Soil organic carbon fractions influenced by organic input diversity and tillage frequency after 25 years in Mid-Atlantic US grain cropping systems

Authors: BONIFACE, HELEN - Soil Health Institute; Cavigelli, Michel; White, Kathryn; THAPA, RESHAM - Tennessee State University; SMITH, SOPHIE - University Of Maryland; Mirsky, Steven; TULLY, KATHERINE - University Of Maryland

Submitted to: Agriculture, Ecosystems & Environment
Publication Type: Peer Reviewed Journal
Publication Acceptance Date: 7/15/2025
Publication Date: 8/1/2025
Citation: Boniface, H.S., Cavigelli, M.A., White, K.E., Thapa, R., Smith, S., Mirsky, S.B., Tully, K.L. 2025. Soil organic carbon fractions influenced by organic input diversity and tillage frequency after 25 years in Mid-Atlantic US grain cropping systems. Agriculture, Ecosystems & Environment. 394. Article e109869. https://doi.org/10.1016/j.agee.2025.109869.
DOI: https://doi.org/10.1016/j.agee.2025.109869

Interpretive Summary: Soil organic matter provides multiple benefits to agricultural systems including improved nutrient availability, water infiltration, and root growth, which are crucial to crop yield. However, the impact of management on soil organic matter stocks and pools remains uncertain. USDA-ARS researchers collaborated with university colleagues to investigate changes in soil organic matter stocks between 1996 and 2021 (25 years) in the five cropping systems that comprise the long-term Farming Systems Project at the USDA-ARS Beltsville Agricultural Research Center in Maryland. They found decreases in soil organic matter at depths of 0-20 inches in all systems except a 6-year organic rotation that included a perennial forage crop. In the surface soil (0-8 inches), soil organic matter decreased in all but 3-year and 6-year organic rotations. This work identified factors that support larger quantities of organic matter protected within soil aggregates and greater stability of soil organic matter stocks: 1) higher quality organic matter inputs (meaning amendments that increase microbial-use efficiency such as poultry litter, legume cover crops, and perennial crops) and/or 2) reduced soil disturbance. USDA-NRCS technical service providers, university Extension personnel, and other crop consultants can use these results to make management recommendations to farmers needing to increase soil organic matter to support and improve cash crop yields.
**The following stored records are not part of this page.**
Al(CH₃CH(CH₂)CH₃)Cl₂ adsorbed on Al/Sc-terminated Al₃Sc(111) by detailed balance with unit sticking on optB88-vdW//rev-vdW-DF2 (remark: the same calculation in rev-vdW-DF2 missed its lab check on binding energies) => base-10 logarithm of the desorption rate constant in s⁻¹ at 200 °C -2.6, base-10 logarithm of the desorption rate constant in s⁻¹ at 300 °C 0.9, base-10 logarithm of the desorption rate constant in s⁻¹ at 400 °C 3.4
an isolated pair of neutral He and Al atoms, lowest electronic state found, spin-unrestricted by scalar-relativistic LDA (remark: unlike r2SCAN's) => net unpaired electron count at an internuclear distance of 0.4 Å 1
Si₂H₆* → 2 SiH₃* on O-precovered Mo(110) (10.7 O/nm²), lateral cell area: 1.12 nm² by rev-vdW-DF2 (remark: this method missed its lab check on clean surfaces' barriers; the layer rearranges into a higher form than its reference, and a lower one may exist; an adsorbate has partly split; an adsorbed state may be short-lived; it may split as it lands; the layer has a lower arrangement that the search missed) => intrinsic activation energy of the surface step, from the adsorbed reactant 0.58 eV
Mo(CH3C(CH2)(CH3)N)((CH3)3CN) adsorbed on Si-terminated Mo3Si(110) by rev-vdW-DF2 (remark: this method missed its lab check) => formation energy relative to Mo(s), CH₄(g), NH₃(g) and H₂(g) 4.71 eV
amorphous In-Ga-Zn oxide (In:Ga:Zn = 1:1:4), O atom (neighbours Zn at 1.95 Å (which has 4 O), Zn at 1.96 Å (5 O), In at 2.13 Å (5 O); 2.34 Å from the defect) at interstitial H (charge -1; as H on metal; nearest metals Zn at 1.7 Å, Zn at 1.8 Å, Zn at 2.2 Å, Zn at 2.7 Å and Zn at 2.9 Å) by LAK on r2SCAN geometries (remark: such values missed their lab check; a learned potential made the glass; usually not the lowest form at this charge) => C_Q(¹⁷O) 2.36 MHz, quadrupolar asymmetry parameter η_Q 0.47
gas-phase ion-pair formation e⁻ + AsH(tBu) → As(tBu)⁺ (rearranged) + H⁻ + e⁻ by PBE0-D3(BJ)//ωB97X-D3(BJ) (remark: not checked against measurements) => thermochemical threshold at 0 K 9.99 eV
amorphous WO₃ surface (4.1 OH nm⁻²) representing the native oxide on W compared with the amorphous HfO₂ surface (6.7 OH nm⁻²), initial uptake of MoO2Cl2 after the inhibitor (dimethylamino)trimethylsilane (100 Pa; a layer with a one-molecule gap in each cell wherever it stays), 10 Pa precursor partial pressure by transition-state theory on optB88-vdW//r2SCAN+rVV10 (no better than guessing on published processes) (remark: r2SCAN+rVV10 missed its lab check on sticking probabilities; first steps on ideal surfaces, not a film's selectivity; one patch of a glass that a learned potential made; this approach missed its lab check on selectivity; uptake on oxidised W may be too low) => log10(rate on oxidised W / rate on HfO₂) at 250 °C -10.6
direct dissociation of SiC* to adsorbed C and adsorbed Si over Rh(211) by RPBE//rev-vdW-DF2 => intrinsic activation energy of the surface step, from the adsorbed reactant 0.49 eV
sapphire (Al₂O₃), lead replacing aluminum, net charge -1 e by r2SCAN => 3-atom average of the O net atomic charge (Bader) at 2.2 Å from the defect center -1.60 e, 3-atom average of the O net atomic charge (Bader) at 2.5 Å from the defect center -1.62 e, 4-atom average of the Al net atomic charge (Bader) at 3.0 Å from the defect center 2.51 e, 3-atom average of the O net atomic charge (Bader) at 3.0 Å from the defect center -1.68 e, 2-atom average of the Al net atomic charge (Bader) at 3.1 Å from the defect center 2.51 e, 2-atom average of the O net atomic charge (Bader) at 4.3 Å from the defect center -1.66 e
H-Si(111) surface with each top Si atom singly terminated, etch step (*Si)GeBr3 + HCl(g) → *SiH + GeBr3Cl(g) (HCl breaking the last Ge-Si back bond), 1.15 nm² slab model by r2SCAN+rVV10 => zero-point vibrational energy (ZPVE) correction to the barrier height from the adsorbed state -0.09 eV, zero-point energy difference, transition state minus isolated reactants -0.06 eV, ΔZPE for reactant adsorption 0.03 eV, ΔE_ZPE (separated reactants → separated products) 0.05 eV
α-cristobalite SiO₂(101) surface with a single-silanol density of 4.9 nm⁻², reaction O-Si(SiCl3)Cl2* + H → O-Si(SiCl3)Cl* + HCl (ligand's removal by a hydrogen atom; following O-H* + Si2Cl6 → O-Si(SiCl3)Cl2* + HCl; the grafted Si is bonded to one O of the surface; SiCl3 = trichlorosilyl), lateral cell area of 1.63 nm² by r2SCAN+rVV10 => Bader atomic charge Q(Si) of the reacting atom in the transition-state structure 2.06 e, Bader atomic charge Q(Cl) of the reacting atom in the transition-state structure -0.52 e, Bader atomic charge Q(H) of the reacting atom in the transition-state structure 0.11 e
amorphous SiOCN with 11% H (modelled as Si40O40N18C10H14), reaction Si-N + H2O → Si-OH + H-N of one molecule with one Si-N bond, at one 1.76 Å bond picked as typical, with the attacked Si bonded to 2 O and 2 N, and the leaving N to 3 Si at angles of 119° and 124° to the bond, in the product by r2SCAN+rVV10 (remark: the glass is a bond-switching model) => q_Bader(attacked Si) 3.19 e, Bader charge on the leaving N atom -1.99 e, Bader charge on the O atom of the molecule -1.48 e, QTAIM charge of the transferred H atom 0.47 e
amorphous Hf₂Si₂O₅N₂ network, reaction Si-N + HF → Si-F + H-N of one molecule with one Si-N bond, one 1.69 Å Si-N bond singled out for a low TS, attacked Si center bearing 3 O and 1 N, outgoing N attached to 1 Si and 3 Hf with its other bonds 95°, 97° and 138° from the one that breaks by rev-vdW-DF2 on r2SCAN+rVV10 geometries (remark: the same calculation in r2SCAN+rVV10 missed its lab check on reaction energies; a learned potential made the glass; other bonds change too; the search is unsure in glasses with a metal; the molecule falls apart with no barrier; the attacked bond doesn't fully break) => net reaction energy E_rxn (reference: molecule in vacuum and empty glass matrix, negative values favorable) -0.93 eV
Cl_O in amorphous In-Ga-Zn-O (In:Ga:Zn = 1:3:6), O site, originally CN = 3 with r(O–Ga) = 1.82, 1.83 Å and r(O–Zn) = 1.98 Å, E_C − E_F = 0, w.r.t. ½Cl₂ and ½O₂ by HSE06 (remark: a learned potential made the glass; not checked against measurements; one site in one model) => defect formation energy, q = +1 3.09 eV
H_i in a-In-Ga-Zn-O (In:Ga:Zn = 2:3:1), mean of the samples by DD-PBE0 (remark: a learned potential made the glass; the activation energy is too high, to judge by measurements) => activation energy for long-range migration out of the deepest trap site, charge +1 1.44 eV
amorphous AlN network, reaction Al-N + H2O → Al-OH + H-N of one molecule with one Al-N bond, at one 2.04 Å bond chosen for a low-lying TS, where the attacked Al has 4 N neighbors and the leaving N has 4 Al, at 87°, 114° and 116° to the bond by transition-state theory on r2SCAN+rVV10 (remark: not checked against measurements; a learned potential made the glass; may be several orders of magnitude too high; the search is unsure in glasses with a metal; no tunnelling or back reaction) => base-10 logarithm of the unimolecular rate constant in s⁻¹ for reaction of the pre-reactive complex at 25 °C 10.9, log₁₀ k_eff (effective rate per bond in s⁻¹, equilibrium with 1 bar gas, 25 °C) 0.5
Pca2₁ Hf₀.₅Zr₀.₅O₂ with 6.25% Ba on cation sites, compensated by vacancies on 3.12% of O sites, biaxially strained (+2%) (111) film, one Hf₁₅Zr₁₅Ba₂O₆₂ special quasi-random supercell, monodomain state, direction 1 the long axis and direction 3 the polar axis, with P measured from fluorite by LDA (remark: not checked against measurements; the polar phase is strongly distorted) => C11 309 GPa, C22 341 GPa, C33 348 GPa, C23 103 GPa, C13 94 GPa, C12 106 GPa
I adlayer on CsCl-type RuSi (110) with a mixed Ru–Si termination, lateral cell area: 0.97 nm² by r2SCAN+rVV10//rev-vdW-DF2 (remark: not checked against measurements) => mean reaction energy per adsorbate for forming the adlayer from I2(g), at 1.0 nm⁻² -1.74 eV, mean reaction energy per adsorbate for forming the adlayer from I2(g), at 2.1 nm⁻² -1.76 eV, mean reaction energy per adsorbate for forming the adlayer from I2(g), at 3.1 nm⁻² -1.77 eV, mean reaction energy per adsorbate for forming the adlayer from I2(g), at 4.1 nm⁻² -1.80 eV, mean reaction energy per adsorbate for forming the adlayer from I2(g), at 5.1 nm⁻² -1.60 eV, mean reaction energy per adsorbate for forming the adlayer from I2(g), at 6.2 nm⁻² -1.48 eV
fcc Cu(111) / D022 Al3Ti(112) junction, bottom-to-top order, 15:3 surface-cell match, maximum strain 2.2%, 11° twist between close-packed rows of successive crystals by PBEsol + Landauer transport (remark: the same calculation in r2SCAN missed its lab check on sharp joins of pure metals; an idealized interface) => specific resistance 1.35 fΩ m², mean electron reflectivity seen from the lower Cu 67.8 %, mean reflection probability, electrons incident from upper Al₃Ti 29.0 %, area-normalized Landauer conductance 0.3597 ×10¹⁵ S/m²
pristine free-standing h-BN monolayer with one N atom on its surface by HSE06-D3(BJ) on r2SCAN+rVV10 geometries (remark: r2SCAN+rVV10 missed the one such barrier measured; bonds of the sheet break open; changing places with one of the sheet's atoms may be far easier; changing places with one of the sheet's atoms is probably far easier; partly strain, at r2SCAN+rVV10's lattice constant) => E(TS) − E(sheet) − E(free atom) for passage through the sheet 2.42 eV, energy relative to ½ N2 (at the transition state for passing through) 7.29 eV
Ti–Xe pair (neutral atoms, isolated), sign convention: + for a positive Xe end, state: lowest found by scalar-relativistic r2SCAN => μ(R = 1.2 Å) 0.39 D, μ(R = 1.3 Å) -0.26 D, μ(R = 1.4 Å) -1.03 D, μ(R = 1.5 Å) -1.03 D, μ(R = 1.6 Å) -0.75 D, μ(R = 1.8 Å) -0.07 D
N–Al pair (neutral atoms, isolated), lowest state found, impact parameter b = 0, vs. E_cm by scalar-relativistic LDA (remark: not checked against measurements) => distance of closest approach at 1 eV 1.301 angstrom, distance of closest approach at 3 eV 1.244 angstrom, distance of closest approach at 10 eV 1.120 angstrom, distance of closest approach at 30 eV 0.934 angstrom, distance of closest approach at 100 eV 0.669 angstrom, distance of closest approach at 300 eV 0.4707 angstrom
monoanion [CrOF₄(OH)]⁻ in water solution, geometry: octahedral, multiplicity: 1 by B3LYP-D4/C-PCM with no outer waters => O–H bond length of the H with the most positive partial charge 0.981 angstrom, vibrational zero-point energy 67.0 kJ/mol, chromium coordination number (CN) 6
I substitutional at the Se site of freestanding single-layer 2H-WSe₂ by r2SCAN+rVV10 with spin–orbit coupling (remark: such values missed their lab check) => (+/0) thermodynamic transition level above the valence band edge 0.83 eV, (+/0) thermodynamic transition level below the conduction band edge 0.58 eV, position of the +1/0 defect transition level relative to E_vac -4.26 eV, (0/-) thermodynamic transition level above the valence band edge 1.62 eV, (0/-) thermodynamic transition level below the conduction band edge -0.20 eV, position of the 0/-1 defect transition level relative to E_vac -3.47 eV
monoclinic ZrO₂ (P2₁/c, No. 14), zirconium monovacancy, charge -1, spin 1/2, about C1 symmetry, nucleus: Zr with 7 O at 2.06 to 2.28 Å, 5.8 Å from the atom with the most spin by PBEsol on HSE06 geometries (remark: the state is in doubt; the isotropic part is numerically unsure by about 3 MHz; the isotropic part lacks core polarization) => isotropic component of the ⁹¹Zr hyperfine tensor -1.27 MHz
amorphous ternary oxide containing indium and zinc in a mole ratio of 1 to 2, Zn atom (bonded to 4 O; 3.24 Å from the defect) at interstitial H (charge -1; as H on metal; nearest metals In at 1.9 Å, In at 1.9 Å, In at 3.1 Å, Zn at 3.1 Å and Zn at 3.2 Å) by HSE06 on r2SCAN geometries (remark: such values missed their lab check; a learned potential made the glass; usually not the lowest form at this charge) => C_Q (e²qQ/h) of ⁶⁷Zn -19.5 MHz
a-In–Ga–Zn–O with cation ratio In:Ga:Zn = 5:1:3, O atom (bonded to 2 In, 1 Ga and 1 Zn at 1.86 to 2.54 Å), pristine structure from quench run 3 by HSE06 on r2SCAN geometries (remark: such values missed their lab check; a learned potential made the glass) => C_Q(¹⁷O) 3.23 MHz
•C≡Si_3 centre near the polar-face 4H-SiC/SiO₂ interface, 0.8 Å into the 4H-SiC from interface 2, the C face, (000-1), of 4H-SiC against SiO2, total charge 0, reaction: C-H + H2O → C-OH + H2 by HSE06 (remark: one path at one site in one model; an end point may not be fully relaxed; the path dips below its end; not checked against measurements) => energy of the reaction end point, taking the isolated charge-neutral passivated site plus H₂O(g) as zero 3.47 eV
SnO₂ (rutile, P4₂/mnm, clean (110) surface), ligand transfer O* + SOCl2 → O-SOCl* + Cl*, which hands Cl to a top Sn atom (originally bonded to 5 O), A = 1.29 nm² per surface cell by RPBE//r2SCAN+rVV10 (remark: not checked against measurements; a barrierless path may exist; a lower path may exist; sensitive to the slab's thickness) => activation energy E_a, referenced to the adsorbed state 0.13 eV, energy of the transition state relative to the isolated reactants 0.13 eV, reverse activation energy 1.29 eV
adlayer of Cp on Si-terminated hexagonal MoSi2(10-11), lateral cell area: 1.07 nm² by RPBE//rev-vdW-DF2 (remark: not checked against measurements; the surface itself rearranges) => average formation energy per adsorbed species at 4.7 per square nanometre, relative to CH₄ and H₂ in the gas phase 7.61 eV
gas-phase reaction GeMe(OMe)3 → Ge(OMe)3 + Me by a collision-limit estimate on ωB97M-V//PBE0-D3(BJ) (remark: not checked against measurements) => upper bound on log10(k∞/s⁻¹) at 200 °C -19.2, upper bound on log10(k∞/s⁻¹) at 300 °C -12.7, upper bound on log10(k∞/s⁻¹) at 400 °C -8.1
4H-SiC (P63mc) with N on 1.56% of the Si sites (7.6×10²⁰ cm⁻³), periodic array of neutral dopants, site beside 4 C (quasi-cubic), at the undoped r2SCAN lattice, site symmetry m, no spin-orbit coupling by r2SCAN (remark: not checked against measurements; another form is close in energy, and other methods may prefer it) => calculated mean energy of the second-lowest minority-spin impurity band in the gap (above the valence band edge) 1.99 eV, calculated bottom of the second-lowest minority-spin impurity band in the gap (above the valence band edge) 1.74 eV, calculated top of the second-lowest minority-spin impurity band in the gap (above the valence band edge) 2.11 eV, filling of the second-lowest minority-spin impurity band in the gap 0.0 %, share on N of the second-lowest minority-spin impurity band in the gap 26 %, projected weight on the nitrogen dopant's neighbours of the second-lowest minority-spin impurity band in the band gap 31 %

Technical Abstract: Due to multiple benefits, there is a need to identify management strategies that maintain and increase soil organic carbon (SOC) in agroecosystems. In the U.S. Mid-Atlantic region, cultivation has caused greater SOC loss than in other regions due to high rainfall and mild temperatures facilitating SOC mineralization. Changes in SOC stocks between 1996 and 2021 (25 years) were examined in the Farming Systems Project (FSP) in central Maryland, U.S. The FSP includes five grain cropping systems that vary by: conventional vs. organic management, tillage frequency, crop rotation complexity, legume cover crop use, and fertility inputs. Carbon stabilization (via permanganate oxidizable carbon (POX-C) and in soil aggregates) and SOC stocks were compared across systems in 2021. We found SOC loss (0-50 cm) in all systems except for a 6-yr organic rotation that included a perennial forage crop. In the surface soil (0-20 cm), SOC decreased in all but 3-yr and 6-yr organic rotations; the 3-yr rotation received greater poultry litter inputs than all other systems. Systems receiving higher quality C inputs (e.g., poultry litter, legume cover crops) and/or reduced soil disturbance had larger quantities of SOC protected within micro- or macroaggregates. Overall, trends suggest greater stability of SOC stocks in systems with reduced tillage, increased cropping system complexity, and poultry litter inputs compared to other systems after 25 years. This research also highlights the importance of collecting baseline SOC levels at the start of experiments to determine the trajectory of soil C storage in agricultural soils.